* [WHAT YOU NEED TO DO]
List the date and time given for each of the four messages in the slurm-dev thread on the slurm, openmpi and suspend problem, in the order in which they appear there.

[slurm-dev] Re: slurm + openmpi + suspend problem

[email protected] Tue, 18 Jul 2017 10:07:16 -0700

Okay, I tracked it down and have a fix pending for OMPI master: 
https://github.com/open-mpi/ompi/pull/3930 
<https://github.com/open-mpi/ompi/pull/3930>


Once that cycles thru, I’ll create a PR for the 3.0 release. I’m not sure about 
taking it back to v2.x - I’ll have to check with those release managers.

> On Jul 18, 2017, at 7:33 AM, [email protected] wrote:
> 
> Just looking at it today...
> 
>> On Jul 18, 2017, at 7:25 AM, Eugene Dedits <[email protected] 
>> <mailto:[email protected]>> wrote:
>> 
>> Hi Ralph, 
>> 
>> 
>> did you have a chance to take a look at this problem? 
>> 
>> Thanks!
>> Eugene.
>> 
>> 
>> 
>> 
>> On Tue, Jul 11, 2017 at 12:51 PM, Eugene Dedits <[email protected] 
>> <mailto:[email protected]>> wrote:
>> Thanks! I really appreciate your help.

* [INPUT DATA]
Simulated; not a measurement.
{"formula": "NiCu5Ge2", "space_group": "Pbam", "property": "plasma frequency and Fermi velocity", "method": {"name": "r²SCAN", "program": "The DFT code and BoltzTraP2 26.3.1", "known_error": "In our tests on 28 metals, its plasma frequencies missed the measured ones by 13% in the median and were mostly too high, most of all in the magnets Fe and FeSn, at 1.7 and 2.6 times the measured."}, "notes": ["BoltzTraP2 interpolated the bands from 3311 irreducible k-points. The sums over the Fermi surface are at 300 K, without spin–orbit coupling. The plasma frequency is Drude's, unscreened. All electrons are taken to have one mean free path λ, which isn't calculated. Correlations that make electrons heavier are left out."], "structure": {"cell": {"a": 5.179, "b": 10.381, "c": 3.603}, "sites": [["Ni", "2a", 0, 0, 0], ["Cu", "2c", 0, 0.5, 0], ["Cu", "4g", 0.0167, 0.2498, 0], ["Cu", "4h", 0.2357, 0.6286, 0.5], ["Ge", "4h", 0.2308, 0.8819, 0.5]], "relaxed_in": "r²SCAN", "starting_structure": "a calculated one from the Alexandria database"}, "values": {"plasma_frequency_eV": 6.33, "rms_fermi_velocity_1e5_m_per_s": 7.04, "resistivity_times_mean_free_path_1e-16_ohm_m2": 9.02, "lowest_plasma_frequency_eV": 5.95, "highest_plasma_frequency_eV": 6.6, "resistivity_times_mean_free_path_along_best_axis_1e-16_ohm_m2": 8.16, "resistivity_times_mean_free_path_along_worst_axis_1e-16_ohm_m2": 9.99}, "ground_state": {"method": "r²SCAN", "program": "dft", "energy_above_hull_meV_per_atom": 57, "magnetic_order": "none"}, "notes_on_the_results": {"notes": ["The plasma frequency is 6.60 eV along a, 6.43 along c and 5.95 along b, with a root mean square of 6.33. On their own k-mesh, these sums have 0.37 states per eV and atom at the Fermi level.", "The resistivity times λ is 8.16 × 10⁻¹⁶ Ω m² along a, 9.10 along c and 9.99 along b, with a harmonic mean of 9.02."]}, "run_times": {"this_property": ["r²SCAN single point with band energies, 15 runs (16 atoms, 240 k-points): from 20 s (bands at 320 k-points) to 62 s (bands at 552 k-points) on 16 vCPUs, summing to 10 min.", "BoltzTraP2, band interpolation and Boltzmann transport, 4 runs (16 atoms, 8 bands): from 7 s (88 irreducible k-points) to 15 s (1,215 irreducible k-points) on 4 vCPUs (AMD EPYC), summing to 37 s.", "BoltzTraP2, band interpolation and Boltzmann transport (16 atoms, 8 bands, 3,311 irreducible k-points): 40 s on 32 vCPUs (Intel Xeon).", "Together these used 3.1 vCPU-hours."]}}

* [ANSWER SECTION]
Tue, 18 Jul 2017 10:07:16 -0700
Jul 18, 2017, 7:33 AM
Jul 18, 2017, 7:25 AM
Tue, Jul 11, 2017 at 12:51 PM